Many St. Louis Cardinals fans compared Albert Pujols' decision after the 2011 to leave the only team for which he had played to the decision of Lebron James to flee Cleveland for years ago to take his talents to South Beach.

There was outrage and there were accusations of betrayal in both cases. Fans wondered how their favorite player could abandon their support to try to help another team win a title. The only thing that seemingly made the James move more outrageous than Pujols leaving was Lebron's decision to make his defection a public spectacle in which he seemed to twist the knife as much as possible to the injury of his former fans and his former employer.

So it's ironic now that James has kissed and made up with the Cleveland Cavaliers, effectively putting the four years and two championships he won with the Miami Heat aside as his former fans returned to being his current fans, while Pujols continues to drift into irrelevance in his former home.

It turns out that James made the shrewder deal. He put an out in his contract that allowed him an escape hatch to return home while he is still an elite player. Pujols wanted the maxium amount of money he could get, so he inked a 20-year contract that ties him to the Anaheim Angels for 10 years as a player and 10 more as a team ambassador. Lebron built a bridge back home. Pujols burned his bridge and then stomped on the ashes.
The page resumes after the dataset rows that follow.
Simulation summary

Crystal, Symmetry, Theory, Result, experimental value
AgSbS3, R-3, r2SCAN and r2SCAN+rVV10, ion-clamped dielectric constant 9.96; ionic dielectric constant 4.72; refractive index 3.16; birefringence magnitude 0.761; below-gap reflectance 0.269; α_e 19.5 Å³ per formula unit, -
BiF3, Pnma, hybrid DFT (HSE06), ion-clamped dielectric constant 3.28; refractive index 1.81; birefringence magnitude 0.065; below-gap reflectance 0.083; α_e 5.73 Å³ per formula unit, "BiF3 (cubic, Fm-3m): refractive index 1.74 (at 589 nm)"
KYN4H8, "C2/c, #15", hybrid DFT (HSE06), ion-clamped dielectric constant 2.65; refractive index 1.63; birefringence magnitude 0.053; below-gap reflectance 0.057; α_e 13.0 Å³ per formula unit, -
LiBaSb, P63/mmc, hybrid DFT (HSE06), ion-clamped dielectric constant 8.44; refractive index 2.90; birefringence magnitude 0.156; below-gap reflectance 0.238; α_e 16.1 Å³ per formula unit, -
MgCdGe2As4, I-4, r2SCAN and r2SCAN+rVV10, ion-clamped dielectric constant 11.7; ionic dielectric constant 2.10; refractive index 3.42; birefringence magnitude 0.092; below-gap reflectance 0.299; α_e 36.7 Å³ per formula unit, -
Gd2CuS2O14Te2, "P-1, #2", r2SCAN and HSE06, ion-clamped dielectric constant 3.32; ionic dielectric constant 6.06; refractive index 1.82; birefringence magnitude 0.115; below-gap reflectance 0.085; α_e 29.8 Å³ per formula unit, -
MoSeS, "P-3m1, #164", r2SCAN and r2SCAN+rVV10, ion-clamped dielectric constant 12.4; ionic dielectric constant 0.23; refractive index 3.52; birefringence magnitude 1.433; below-gap reflectance 0.311; α_e 11.0 Å³ per formula unit, -
C2H8Cl2MnN4O2, Iba2, hybrid DFT (HSE06), ion-clamped dielectric constant 2.66; refractive index 1.63; birefringence magnitude 0.045; below-gap reflectance 0.058; α_e 17.1 Å³ per formula unit, -
Ba2FeN2, C2/m, r2SCAN+U and HSE06, ion-clamped dielectric constant 6.77; ionic dielectric constant 18.3; refractive index 2.60; birefringence magnitude 0.449; below-gap reflectance 0.198; α_e 16.9 Å³ per formula unit, -
Ca5GeSe6, C2/m, r2SCAN and r2SCAN+rVV10, ion-clamped dielectric constant 6.27; ionic dielectric constant 22.6; refractive index 2.50; birefringence magnitude 0.006; below-gap reflectance 0.184; α_e 46.2 Å³ per formula unit, -
YMnO3, P63cm, hybrid DFT (HSE06), ion-clamped dielectric constant 4.49; refractive index 2.12; birefringence magnitude 0.088; below-gap reflectance 0.129; α_e 7.99 Å³ per formula unit, "refractive index 4 (hexagonal, far infrared, 15 to 50 cm-1, far-infrared transmission)"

Albert became hated in St. Louis AND in Anaheim. The former for his alleged betrayal and the latter due to the perception that he fleeced the Angels and came to their club as old, damaged goods. His saving grace in St. Louis has been that Pujols has been so awful since he left that fans here feel like they dodged a bullet when he decided to leave. Their resentment has, basically, turned to pity.

Oh, I am sure at this point when the Angels come to St. Louis for interleague play that Pujols will be given a warm, polite welcome. But just ask any Cardinals fan if they'd like to see Albert return to the Cardinals in 2015. If they're not wearing a straight jacket, the answer will be a resounding no.

Sure, Pujols, come back for a visit. But St. Louis fans want no part of your $25 million a year money grab.

While Albert has found his power stroke this season with a 20 home runs before the all-star break, his .322 on-base percentage is the worst of his career. Last year comes in second and the year before third while he got on base at a .420 clip as a Redbird. He never gave the Angels a single years as an elite player in exchange for $254 million.

James can honestly say that he left Cleveland to take less money because he wanted to win. And now he can be a hero for coming back and finishing his career with the home town team. And now he has the maximum contract allowed under the salary cap to boot. The Cardinals have been back to the World Series without Albert. He's exposed for being dishonest when he said he wanted to go where he had the best chance to win, instead opting for a lesser team that paid him a relatively small amount of cash to turn his back on his fans.

Today the sports world rejoices because a small town hero made good redeemed himself by turning his back on the glare of the big city and returning to his small market roots. But for Albert, you really can't go home again.